In my experience the rhetoric of "we want our students to be content creators not content consumers" is used ad nauseum by faculty and admins for all kinds of purposes. Maybe it's invoked to shut-down a 1:1 initiative or maybe it's just to complain about the youth.
This argument, I find, is generally indefensible as it ignores the fact that the kids are probably not creating anything now (through no fault of their own- they don't choose curricula) and the adults invoking this ad hominem attack are nothing but content consumers themselves. But the biggest problem I have is that the argument is based on a simple framing error and that is that content creation and content consumption are mutually exclusive.
I propose an alternative idea, and that is consumption and creation are progressive, if not cyclical. Everybody must consume media in order to create it. Ok, must is a generalization but let me make my argument... Is there a director out there, famous or otherwise, who would say, "I have no mentors, no inspiration, my style is my own."? Is there a musician who would say, "I've never heard music before I started making music."? I submit that the answer is "no."
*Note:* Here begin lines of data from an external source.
Calculated properties

corundum aluminum(III) oxide [R-3c], migration of the Si interstitial, charge state 0
functional: hybrid DFT (HSE06)
migration energy barrier Em parallel to the (0 0 1) plane: 2.21 eV

β-gallium sesquioxide [C2/m], V_Ga-mediated Ca_Ga diffusion, charge state -4
functional: DFT (r2SCAN)
remark: The guest and the vacancy have formal charges of one sign, so they may repel, and be kept together only by the definition; In r2SCAN a form with the empty site further from the guest, or the host further rearranged, lies up to 0.5 eV below the lowest compact form; The r2SCAN search in 90 sites also met a path whose top is at only about 1.8 eV
barrier to migration in the [0 1 0] direction: 2.16 eV
maximum E_saddle among steps that move the dopant: 1.54 eV
(2 0 -1) in-plane migration barrier (upper bound): 2.55 eV
Em (3D, upper bound): 2.98 eV

MgO [Fm-3m], Sn migration by the interstitial mechanism, rock-salt, charge +4
functional: DFT (r2SCAN)
Em (3D): 3.37 eV

diamond-cubic carbon, migration of the S interstitial, charge state 0
functional: hybrid DFT (HSE06)
Em (3D): 3.88 eV

4H-carborundum, V_Si-mediated B_Si diffusion, charge state 0, unpaired electrons: 1
functional: DFT (r2SCAN)
remark: this method missed its lab check
energy barrier for diffusion within the (0 0 1) plane: 6.41 eV

anatase titanium(IV) oxide, migration of the Ar interstitial, charge state 0
functional: CCSD(T) embedded in RPA+
remark: this method missed its lab check
Em (3D): 0.58 eV

zinc monoxide, migration of the In interstitial, charge state +3
functional: DFT (r2SCAN)
remark: r2SCAN's barrier changed by +0.34 eV from the smaller supercell to the larger, so it may not be converged in the cell's size; this method missed its lab check
energy barrier for diffusion within the (0 0 1) plane: 1.35 eV

aluminium nitride, N vacancy (V_N) diffusion, charge state +3
functional: DFT (r2SCAN)
remark: not checked against measurements
migration barrier for the second-shortest hop (3.11 Å): 3.15 eV

cuprite red copper oxide [Pn-3m], migration of the Pd interstitial, charge state 0
functional: DFT (r2SCAN)
Em (3D): 0.26 eV

germanium, migration of the Ta interstitial, charge state +2, unpaired electrons: 3
functional: RPA+ on r2SCAN's orbitals
Em (3D): 1.43 eV

α-quartz silicon(IV) oxide, V_O-mediated S_O diffusion, charge state 0
functional: DFT (r2SCAN)
remark: At the highest saddle the closed shell isn't the lowest electronic state; this method missed its lab check
ΔEm ([0 0 1] direction): 5.04 eV

rhombohedral lithium metatantalate [R3c], migration of the Pt interstitial, charge state 0
functional: hybrid DFT (HSE06)
barrier to migration in the [2 1 1] direction: 0.75 eV

tetragonal strontium titanium trioxide [I4/mcm], migration of the La interstitial, charge state +3
functional: hybrid DFT (HSE06)
remark: In r2SCAN a form with the displaced host atom further from the guest, or the host further rearranged, lies up to 0.8 eV below the lowest compact form
Em (3D): 1.69 eV

indium monoantimonide, In vacancy (V_In) diffusion, ion charge: 3, path: the easiest
functional: r2SCAN+rVV10 on a learned potential's paths
Em: 1.37 eV

hexagonal lanthanum sesquioxide [P-3m1], migration of the Li interstitial, charge state +1
functional: DFT (r2SCAN)
remark: The lowest form's or the saddle's largest moves, in the smaller cell and then in HSE06, add up to over 0.8 Å, so HSE06's value is less sure
migration energy barrier Em parallel to the (0 0 1) plane: 0.35 eV
Em (3D, upper bound): 1.33 eV

cadmium(II) telluride, migration of the C interstitial, charge state 0, unpaired electrons: 2
functional: hybrid DFT (HSE06)
remark: If the spin changes on the way, to 0 unpaired electrons, the barrier in r2SCAN could be as low as 0.78 eV; If the spin changes on the way, to 0 unpaired electrons, the barrier in HSE06 could be as low as 0.80 eV; In earlier runs, with structures that HSE06 relaxed itself, its barrier was 1.00 eV, so r2SCAN's may not suit this or the later methods; this method missed its lab check
Em (3D): 1.12 eV

monoclinic zirconium(IV) oxide [P2_1/c], V_Zr-mediated In_Zr diffusion, charge state -5
functional: hybrid DFT (HSE06)
remark: The guest and the vacancy have formal charges of one sign, so they may repel, and be kept together only by the definition
barrier to migration in the [0 0 1] direction: 2.15 eV
maximum E_saddle among steps that move the dopant: 1.74 eV

hexagonal Al3Tb5Ca [P6_3/mcm], migration of the Tb interstitial, path: the easiest
functional: r2SCAN on a learned potential's paths
Em: 0.56 eV

ZrCoRu2B [P4/mmm], Ru migration by the interstitial mechanism, path: the easiest
functional: r2SCAN on a learned potential's paths
Em: 1.04 eV

InGaAs2, Mn migration by the interstitial mechanism, ordered zinc-blende, charge +2, unpaired electrons: 5
functional: hybrid DFT (HSE06)
energy barrier for diffusion within the (0 0 1) plane: 0.79 eV

rhombohedral lanthanum aluminium oxide [R-3c], migration of the Ag interstitial, charge state +2, unpaired electrons: 1
functional: DFT (r2SCAN)
Em (3D): 1.87 eV

ZnS, Ta migration by the interstitial mechanism, zinc-blende, charge +2, unpaired electrons: 3
functional: hybrid DFT (HSE06)
remark: If the spin changes on the way, to 1 unpaired electrons, the barrier in r2SCAN could be as low as 1.21 eV; If the spin changes on the way, to 1 unpaired electrons, the barrier in HSE06 could be as low as 1.48 eV; this method missed its lab check
Em (3D): 1.65 eV

gallium monophosphide, migration of the Zn interstitial, charge state 0
functional: hybrid DFT (HSE06)
Em (3D): 1.17 eV

LiBr·H2O [Cmcm], H migration by the vacancy mechanism, charge: 1, path: the easiest
functional: HSE06 on a learned potential's paths
Em: 0.26 eV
Computed values

ωB97X-D3(BJ) predicts that the transition state of the gas-phase protolysis MoOCl4 + (CH3)3CNH2 → MoO((CH3)3CNH)Cl3 + HCl (singlet pathway) has a Mo-Cl distance (breaking bond) of 3.01 Å, a Mo-Cl Mayer bond order (breaking bond) of 0.36, a H-N distance (breaking bond) of 1.47 Å, a H-N Mayer bond order (breaking bond) of 0.20, a Mo-N distance (forming bond) of 2.04 Å and a Mo-N Mayer bond order (forming bond) of 0.84. r²SCAN ΔSCF on r²SCAN+rVV10 geometries predicts that a surface Si atom (bonded to 3 N, and to N of the adsorbate; 1.4 Å below the adsorbate-free surface's top heavy atom) beside intact adsorbed Sn(NMe2)4 on amorphous Si3N4 (NH2: 4.3 nm⁻², NH: 4.3 nm⁻²) (adsorbed at an areal density of 0.86/nm²) (remark: its lab check passed, but had no case like this; one small patch, and a learned potential made the glass; the surface is metastable, as it has a lower form; partly dissociated, with a bond stretched by over 18%; a bond of the surface opens) has a core-level Si 2p3/2 binding energy (from the vacuum level of the adsorbate-free surface, calibrated to one measured line) of 106.11 eV, a core-level Si 2p3/2 binding-energy shift (relative to the substrate's own line) of 0.88 eV, an initial-state part of the Si 2p3/2 shift (relative to the substrate's own line) of 0.84 eV and a final-state (screening) part of the Si 2p3/2 shift (relative to the substrate's own line) of 0.04 eV. r²SCAN+rVV10 predicts that one H2 molecule in amorphous SiBCN containing 8 atomic percent hydrogen (modeled as Si28B24N54C8H10) (at the saddle point, passing through a ring of 4 Si, 5 B and 9 N at one cell's bottleneck, centered 1.78 Å from the nearest atom of the glass before gas insertion, closest approach H to H 1.84 Å) (remark: the glass is a bond-switching model; for the intact gas, which may also react with the glass) has a harmonic wavenumber of the guest with the glass held still (highest mode) of 4360 cm-1, a harmonic wavenumber of the guest with the glass held still (2nd highest mode) of 560 cm-1, a harmonic wavenumber of the guest with the glass held still (3rd highest mode) of 460 cm-1, a harmonic wavenumber of the guest with the glass held still (4th highest mode) of 330 cm-1 and a harmonic wavenumber of the guest with the glass held still (5th highest mode) of 170 cm-1. DD-RSH-CAM predicts that W replacing Al in aluminum nitride has an emission width at 300 K (electron capture at charge +2) of 0.69 eV. r2SCAN gives a C dangling bond (backed by three Si, a C adatom on the hollow site) near the interface of SiO2 on the polar faces of 4H-SiC (model 4) (0.5 Å into the amorphous SiO2 from interface 1, the Si face, (0001), of 4H-SiC against SiO2, total charge 0, reaction: C• + H2 → C-H + H) (remark: one path at one site in one model; the released atom ends up bonded, not free; only H's modes are counted; the same calculation in HSE06 missed its lab check) a zero-point correction to the forward barrier (with hydrogen) of -0.077 eV, a zero-point correction to the forward barrier (with deuterium) of -0.054 eV, a zero-point correction to the reverse barrier (with hydrogen) of -0.244 eV, a zero-point correction to the reverse barrier (with deuterium) of -0.172 eV, a zero-point correction to the reaction energy (with hydrogen) of 0.167 eV and a zero-point correction to the reaction energy (with deuterium) of 0.118 eV. PBEsol gives Ge in an interstitial position in ordered Hf0.5Zr0.5O2 [Pc, no. 7] (ordered phase of the alloy, lowest-energy point on the hopping path) (remark: a rival form or path lies close; not checked against measurements) a lowest principal value of the elastic dipole (positive if it expands the crystal) (charge 0) of 8.7 eV, a middle principal value of the elastic dipole (positive if it expands the crystal) (charge 0) of 19.9 eV and a highest principal value of the elastic dipole (positive if it expands the crystal) (charge 0) of 31.2 eV. r²SCAN+rVV10//rev-vdW-DF2 predicts that a layer of surface-bound NH on (131)-oriented C54-TiSi2 with silicon–titanium termination (unit cell with a < b < c) (in-plane cell area 1.11 nm²) (remark: not checked against measurements; the surface itself rearranges) has a mean formation energy per adsorbate (10.9 per nm², against NH3(g) and H2(g)) of -0.69 eV, a mean formation energy per adsorbate (12.7 per nm², against NH3(g) and H2(g)) of -0.62 eV, a mean formation energy per adsorbate (14.5 per nm², against NH3(g) and H2(g)) of -0.53 eV and a mean formation energy per adsorbate (16.3 per nm², against NH3(g) and H2(g)) of -0.46 eV. PBEsol with a finer k-mesh on r²SCAN+rVV10 geometries predicts that a shorted capacitor of polar (Pca21) Hf0.5Zr0.5O2 (111) between Rh(111) electrodes (6 cation planes thick, ordered alloy, fcc Rh strained to fit the film, abrupt single-domain model, polarization counted from cubic fluorite, polarized from bottom to top, with one O vacancy just under cation plane 3 from the bottom (by its place in the cubic fluorite), on a site that is fourfold in the bulk, one per 45 Å², neutral cell) (remark: not checked against measurements) has a vacancy formation energy (relative to O2 at 0 K, uncorrected) of 5.98 eV.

{"formula": "(100)-oriented SrZn2AlSi surface", "sg": "I4mm, No. 107", "case": "8.5 Å film", "xc": "DFT-PBEsol", "surface formation energy [J/m2]": 1.02}
{"formula": "(100)-oriented BaIrGe surface", "sg": "P4/nmm, No. 129", "case": "6.3 Å film", "xc": "HISS+SOC", "remark": "doubtful: it includes the strain energy of another functional's geometry", "surface formation energy [J/m2]": 0.85}
{"formula": "AuAg4", "sg": "I4/mmm", "case": "(101) surface, 8.5 Å film", "xc": "DFT-PBEsol", "surface formation energy [J/m2]": 1.20}
{"formula": "(001)-oriented WCr surface", "sg": "P4/nmm, No. 129", "case": "12.0 Å film", "xc": "DFT-PBEsol", "surface formation energy [J/m2]": 4.11}
{"formula": "(11-20)-oriented SrPd2Al surface", "sg": "R-3m, No. 166", "case": "8.7 Å film", "xc": "optB88-vdW", "remark": "doubtful: it includes the strain energy of another functional's geometry", "surface formation energy [J/m2]": 1.08}
{"formula": "(010)-oriented CaTi2N3 surface", "sg": "Immm, No. 71", "case": "10.3 Å film", "xc": "DFT-PBEsol", "surface formation energy [J/m2]": 1.29}
{"formula": "SrMg2Au4Al", "sg": "R-3m", "case": "(10-10) surface, 3.9 Å film", "xc": "DFT-HSE06", "remark": "doubtful: it includes the strain energy of another functional's geometry", "surface formation energy [J/m2]": 0.84}
{"formula": "(100)-oriented TiPt3 surface", "sg": "I4/mmm, No. 139", "case": "3.9 Å film", "xc": "DFT-HSE06", "remark": "doubtful: it includes the strain energy of another functional's geometry", "surface formation energy [J/m2]": 2.30}
{"formula": "(001)-oriented IrCo4 surface", "sg": "I4/mmm, No. 139", "case": "8.5 Å film", "xc": "DFT-HSE06", "remark": "doubtful: it includes the strain energy of another functional's geometry", "surface formation energy [J/m2]": 2.02}
{"formula": "(10-10)-oriented Sc6RuGa2 surface", "sg": "P-62m, No. 189", "case": "19.8 Å film", "xc": "BEEF-vdW", "remark": "doubtful: it includes the strain energy of another functional's geometry", "surface formation energy [J/m2]": 1.29}
{"formula": "(0001)-oriented Ba3RhC3N3 surface", "sg": "P63/m, No. 176", "case": "11.5 Å film", "xc": "optPBE-vdW", "remark": "doubtful: it includes the strain energy of another functional's geometry", "surface formation energy [J/m2]": 0.63}
{"formula": "Y2HfGa2", "sg": "P4/mbm", "case": "(100) surface, 18.2 Å film", "xc": "HSE12s", "remark": "doubtful: it includes the strain energy of another functional's geometry", "surface formation energy [J/m2]": 1.78}
{"formula": "(100)-oriented CdSnO2 surface", "sg": "P21/m, No. 11", "case": "11.9 Å film", "xc": "DFT-r2SCAN", "surface formation energy [J/m2]": 0.60}
{"formula": "(010)-oriented Cs2Cu2SSe surface", "sg": "Amm2, No. 38", "case": "10.7 Å film", "xc": "vdW-DF3-opt1", "remark": "doubtful: it includes the strain energy of another functional's geometry", "surface formation energy [J/m2]": 0.31}
{"formula": "FeCoPt4Ni4", "sg": "P4mm", "case": "(110) surface, 3.8 Å film", "xc": "EAM (force field)", "surface formation energy [J/m2]": 2.46}
{"formula": "GdPtSi", "sg": "I41md", "case": "(110) surface, 11.6 Å film", "xc": "DFT-HSE06", "remark": "doubtful: it includes the strain energy of another functional's geometry", "surface formation energy [J/m2]": 1.35}
{"formula": "CaAl2Se4", "sg": "I422", "case": "(100) surface, 7.4 Å film", "xc": "SCAN", "remark": "doubtful: it includes the strain energy of another functional's geometry", "surface formation energy [J/m2]": 0.18}
{"formula": "Cd2SeTe", "sg": "P4/nmm", "case": "(100) surface, 8.3 Å film", "xc": "PBEsol+D3(BJ)", "remark": "doubtful: it includes the strain energy of another functional's geometry", "surface formation energy [J/m2]": 0.50}
{"formula": "(11-20)-oriented BaCu2In surface", "sg": "R-3m, No. 166", "case": "4.5 Å film", "xc": "DFT-PBEsol", "surface formation energy [J/m2]": 0.82}
{"formula": "(010)-oriented Co3Cu4 surface", "sg": "Imm2, No. 44", "case": "8.9 Å film", "xc": "DFT-PBEsol", "surface formation energy [J/m2]": 2.27}
{"formula": "(110)-oriented NbRu3Ge2 surface", "sg": "P4/mmm, No. 123", "case": "8.5 Å film", "xc": "DFT-PBEsol", "surface formation energy [J/m2]": 1.82}
{"formula": "(100)-oriented TiNi2Cu surface", "sg": "Pmmn, No. 59", "case": "4.2 Å film", "xc": "DFT-HSE06", "remark": "doubtful: it includes the strain energy of another functional's geometry", "surface formation energy [J/m2]": 1.98}
{"formula": "(010)-oriented CdZnO2 surface", "sg": "Pna21, No. 33", "case": "13.7 Å film", "xc": "PBEsol+U", "remark": "doubtful: it includes the strain energy of another functional's geometry", "surface formation energy [J/m2]": 0.94}
{"formula": "(100)-oriented layered perovskite distrontium ruthenate surface", "sg": "I4/mmm, No. 139", "case": "9.6 Å film", "xc": "SevenNet-l3i5 (machine-learned potential)", "surface formation energy [J/m2]": 0.89}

Ag3SbF12 in P-1 / PBEsol+U / electronic permittivity: 4.13 / ionic permittivity: 2.48 / refractive index: 2.03 / birefringence: 0.527 / reflectance below the gap: 0.116 / electronic polarisability: 29.2 Å³ per formula unit
Mn2(HPO3)F2 in Pnma / HSE06 / electronic permittivity: 2.63 / refractive index: 1.62 / birefringence: 0.039 / reflectance below the gap: 0.056 / electronic polarisability: 9.01 Å³ per formula unit
Ba2NdMoO6 (barium neodymium molybdenum oxide) in P-1 / HSE06 / electronic permittivity: 4.58 / refractive index: 2.14 / birefringence: 0.032 / reflectance below the gap: 0.132 / electronic polarisability: 20.4 Å³ per formula unit
DyVO4 (dysprosium vanadium oxide) in I41/a / r²SCAN / electronic permittivity: 4.64 / ionic permittivity: 10.7 / refractive index: 2.15 / birefringence: 0.098 / reflectance below the gap: 0.134 / electronic polarisability: 9.22 Å³ per formula unit
Sn(SO3)2 in P21/c / r²SCAN / electronic permittivity: 3.05 / ionic permittivity: 4.41 / refractive index: 1.75 / birefringence: 0.116 / reflectance below the gap: 0.074 / electronic polarisability: 12.5 Å³ per formula unit
Cs2AgNbS4 (cesium silver niobium sulfide) in Fddd / r2SCAN and r2SCAN+rVV10 / electronic permittivity: 3.93 / ionic permittivity: 2.48 / refractive index: 1.98 / birefringence: 0.280 / reflectance below the gap: 0.109 / electronic polarisability: 29.9 Å³ per formula unit
Ba2CoB6O12 in R-3 / r2SCAN+U and HSE06 / electronic permittivity: 2.87 / ionic permittivity: 4.45 / refractive index: 1.69 / birefringence: 0.113 / reflectance below the gap: 0.066 / electronic polarisability: 22.1 Å³ per formula unit
Cs2Li3GaO4 in Ibam / r²SCAN / electronic permittivity: 3.22 / ionic permittivity: 8.57 / refractive index: 1.79 / birefringence: 0.032 / reflectance below the gap: 0.081 / electronic polarisability: 15.1 Å³ per formula unit
RbCoF3 (rubidium cobalt fluoride) in Pm-3m / r2SCAN+U and HSE06 / electronic permittivity: 2.37 / ionic permittivity: 3.82 / refractive index: 1.54 / birefringence: 0.000 / reflectance below the gap: 0.045 / electronic polarisability: 5.24 Å³ per formula unit [experiment: electronic permittivity = 2.18 (infrared reflectivity fit), refractive index = 1.511 (at 589 nm)]
Sr2CaTi3O9 in P4/mmm / HSE06 / electronic permittivity: 5.05 / refractive index: 2.25 / birefringence: 0.000 / reflectance below the gap: 0.147 / electronic polarisability: 24.2 Å³ per formula unit
Ba2Zn7F18 (barium zinc fluoride) in P-1 / HSE06 / electronic permittivity: 2.34 / refractive index: 1.53 / birefringence: 0.015 / reflectance below the gap: 0.044 / electronic polarisability: 25.1 Å³ per formula unit
W3Se2S4 in P3m1 / HSE06 / electronic permittivity: 10.2 / refractive index: 3.20 / birefringence: 1.389 / reflectance below the gap: 0.274 / electronic polarisability: 31.6 Å³ per formula unit
K4Na2TeO6 in P21/c / r²SCAN / electronic permittivity: 2.84 / ionic permittivity: 6.39 / refractive index: 1.69 / birefringence: 0.018 / reflectance below the gap: 0.065 / electronic polarisability: 18.1 Å³ per formula unit
SrV(PO4)2 in C2/m / HSE06 / electronic permittivity: 3.29 / refractive index: 1.81 / birefringence: 0.146 / reflectance below the gap: 0.084 / electronic polarisability: 15.7 Å³ per formula unit
K3Nb3O6(BO3)2 in P31m / r²SCAN / electronic permittivity: 4.08 / ionic permittivity: 19.2 / refractive index: 2.02 / birefringence: 0.023 / reflectance below the gap: 0.114 / electronic polarisability: 32.1 Å³ per formula unit
LiNbO2 (lithium niobium oxide) in R3m / HSE06 / electronic permittivity: 8.05 / refractive index: 2.84 / birefringence: 1.322 / reflectance below the gap: 0.229 / electronic polarisability: 6.45 Å³ per formula unit
BiSbTe3 in P2/m / r2SCAN and r2SCAN+rVV10 / electronic permittivity: 29.4 / ionic permittivity: 77.5 / refractive index: 5.42 / birefringence: 1.268 / reflectance below the gap: 0.474 / electronic polarisability: 36.7 Å³ per formula unit
AgNi2F6 in P42/mnm / HSE06 / electronic permittivity: 2.94 / refractive index: 1.71 / birefringence: 0.007 / reflectance below the gap: 0.069 / electronic polarisability: 10.3 Å³ per formula unit
CaGeSiO5 in C2/c / HSE06 / electronic permittivity: 3.16 / refractive index: 1.78 / birefringence: 0.042 / reflectance below the gap: 0.078 / electronic polarisability: 8.65 Å³ per formula unit
CsAsF6 in R-3 / r²SCAN / electronic permittivity: 2.00 / ionic permittivity: 2.53 / refractive index: 1.41 / birefringence: 0.012 / reflectance below the gap: 0.029 / electronic polarisability: 8.10 Å³ per formula unit
β-LiVO(PO4) / HSE06 / electronic permittivity: 3.39 / refractive index: 1.84 / birefringence: 0.160 / reflectance below the gap: 0.088 / electronic polarisability: 8.87 Å³ per formula unit
Ba3SrCo4O12 in Pmm2 / HSE06 / electronic permittivity: 5.18 / refractive index: 2.28 / birefringence: 0.707 / reflectance below the gap: 0.152 / electronic polarisability: 36.0 Å³ per formula unit
jadeite (NaAlSi2O6) in C2/c / HSE06 / electronic permittivity: 2.69 / refractive index: 1.64 / birefringence: 0.016 / reflectance below the gap: 0.059 / electronic polarisability: 8.67 Å³ per formula unit [experiment: refractive index = 1.65 (jadeite, at 589 nm, single mean value for birefringent mineral), size of the birefringence = 0.0135 (jadeite, single crystal, average value for the natural mineral)]
thortveitite-type Ca2As2O7 in C2/m / HSE06 / electronic permittivity: 2.77 / refractive index: 1.67 / birefringence: 0.038 / reflectance below the gap: 0.062 / electronic polarisability: 14.0 Å³ per formula unit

This is not to say that every person who consumes media will necessarily become a de facto content creator, certainly the vast majority of history bears strong evidence to the contrary. Rather, we should be teaching students to move from consumption to creation or to start tipping the scales from 100/0 consumption/creation to 90/10 then 80/20, and so forth. Again, even once someone is renown for their artistic endeavors they hardly stop consuming new inspiration, they just spend the majority of their time creating. Maybe for them the scales have tipped to 80/20 or 90/10 in favor of creation.
So what does this progression look like? Well like all good pedagogy it neatly fits into an easy-to-remember, easier-said-than-done, rule. I call it "The Four 'C's of Creation". They are progressive, but can be cyclical as well.
- Consume: The person intakes media with no analysis or output
- Cherish: The person intakes media with internal and/or external analysis and no output
- Curate: The person intakes media with internal and/or external analysis and derivative output
- Create: The person intakes media with internal and/or external analysis and original output
Let's take two examples, one generic and one unique to school.
A person listens to music passively on the radio (ha! what's a radio?!). The person discovers a band that they really enjoy learns about the members, the history, the discography, has a favorite song, etc... The person starts creating mix tapes (ha! what's a tape?!) and playlists and sharing them with others. The person starts playing with audio recording creating covers and remixes of the band's songs, sharing them with others. The person starts creating their own unique songs which sounds very similar to the band's songs but over time grow into their own.
In first grade students spend a month reading Dr. Seuss books. In third grade students have to do an oral/written (er... typed) report on your favorite Dr. Seuss book (I won't get into why they have to like Dr. Seuss...). In 6th grade they have to write their own poem a lá Dr. Seuss. In 10th grade they write their own poetry (which can be assigned to the first graders! what?!)
Finally, it should be noted that the creation of good content across all mediums is simply not feasible and the burden of that goal should not be hoisted upon students. Certainly that is an unbearable yoke and we should not be shaming them for simply consuming media. I am not a musical person by any means, and I have never made it past the "cherish" stage listed above. Should I be shamed for this? Should I be guilted into learning an instrument and pretending to have ambitions that simply do not exist? No. I create other things as I consume. I write, I code, I debate (believe it or not, that's an art).
In conclusion I posit that consumption itself is not bad. It's our failure as educators, partially as the result of a framing error, that we do not encourage children to progress from consumption into creation. If we can re-frame our thinking on the purpose of consumption and encourage students to use it as inspiration, then we will see (mildly) transformative change in the realm of artistic creative endeavors in our schools.